Balance requires a giving up. If I am to balance my life that means determining my priorities and making decisions based on them. If I want to hang out with friends then that means taking time away from studying. In a mindset oriented towards balance, one area is given up for the other, even while we seek to maintain the two areas as evenly as possible.
Balance is a great thing when it comes to tasks, but when we find a balance-oriented mindset seeping into our spirituality, we have a serious problem. Balance demands that I recognize that I might have to love my neighbor and let the love of the enemy go. Balance demands that I seek to understand God’s mercy and justice separately, each holding a certain weight. Balance tears me in two different directions, forcing me ultimately off-balance.
Tension is different than balance. Where balance tears us in two directions, tension is the act of pulling together. When I live in tension, I recognize the fullness of the call to love my neighbor in conjunction with the fullness of the call to love my enemy. I struggle, but I hold both in my hand at the same time.

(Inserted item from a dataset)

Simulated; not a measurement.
{"formula": "SrLa(BO3)2", "space_group": "C2/c", "property": "magnetic moments under pressure", "method": {"name": "r²SCAN, from cells of slightly less and more volume with the shape and atoms relaxed, at 0 K", "program": "dft", "known_error": "In our tests of r²SCAN on three strongly magnetic metals, the net moment's fall with pressure was within 12% of the measured one in two of them, but three times too small in YFe₂, and in 29 crystals whose d ln m/d ln V was 1 or more, another meta-GGA found no magnetic order in half, and typically differed by a factor of two in the rest."}, "notes": ["The remaining notes are on the crystal's structure and ground state.", "r²SCAN can give a metal moments that are too large, or that the real one lacks, and can choose the wrong order."], "caution": "Some of these results are doubtful; see the notes after them.", "structure": {"cell": {"a": 8.882, "b": 9.694, "c": 6.86, "beta": 110.92}, "sites": [["Sr", "4e", 0, 0.1587, 0.25], ["La", "4e", 0, 0.6078, 0.25], ["B", "8f", 0.2458, 0.1041, 0.7236], ["O", "8f", 0.1027, 0.3852, 0.1282], ["O", "8f", 0.1525, 0.2175, 0.648], ["O", "8f", 0.1937, 0.0212, 0.1334]], "relaxed_in": "r²SCAN", "starting_structure": "a calculated one from the Alexandria database"}, "values": {"log_moment_slope_with_log_volume": 0.4, "hydrostatic_bulk_modulus_GPa": 66.0}, "ground_state": {"method": "r²SCAN", "program": "dft", "energy_above_hull_meV_per_atom": 122, "magnetic_order": "antiferromagnetic", "kind_of_order_is_decided_in_this_method": false}, "notes_on_the_results": {"notes": ["With 2% less and more volume (steps of 0.02 in ln V), and the shape and atoms relaxed, in the same magnetic order, the pressure changes by +1.41 and −1.23 GPa, which is a bulk modulus of 66.0 GPa. Each 1% of volume changes a by −0.25%, b by 0.65% and c by 0.49%, and the angles too.", "The integral of the spin density's size, which is 0.11 μB per atom, changes by −0.74% when squeezed and by +0.85% when stretched, so d ln m/d ln V is 0.40.", "Its elastic constants didn't settle whether the structure is mechanically stable, and these results are for it with its symmetry kept.", "The remaining notes are on the crystal's structure and ground state.", "The magnetic order is undecided, since the lowest states are too close to rank with confidence.", "The crystal's carriers and moments are those of holes in its anions' p bands. A functional without exact exchange spreads such holes too far, and so can a hybrid on the same symmetric structure. A real crystal would probably trap them, on single anions or in bonds between two, and not be a magnetic metal."]}, "run_times": {"this_property": ["r²SCAN relaxation in a fixed cell, 7 runs (20 atoms, 324 k-points, spin-polarised): from 73 s (4 steps) to 2.4 min (6 steps) on 16 vCPUs (AMD EPYC), summing to 12 min."]}}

Theologically, tension is vital as well. God is indivisible; in other words, there really isn’t a “just side” and a “merciful side” to God. He is God. When we seek to understand God by seeing one side “balances” the other, we run the risk of dividing him. But when we seek to understand God as a tension (the only way we can), we recognize his majesty and how far he is above us.
Balance certainly has its value, but I think tension has greater payoff for the spiritual life. Of course, seeking balance is always the easier course. To claim one area or character or action over another in an attempt to balance is a natural move. Tension is not easy, and recognizing the insolvability of many tensions only makes them harder to swallow.
But Jesus is himself the biggest tension – the Godman who commands us to both love our neighbor and love our enemy. He commands us to pursue justice and recognize that vengeance is the Lord’s. These are not easy tensions to keep, but it’s part of what makes following Jesus so interesting and, ultimately, beautiful.
Let’s recognize the value of balance when it fits. But let’s live life in the tensions.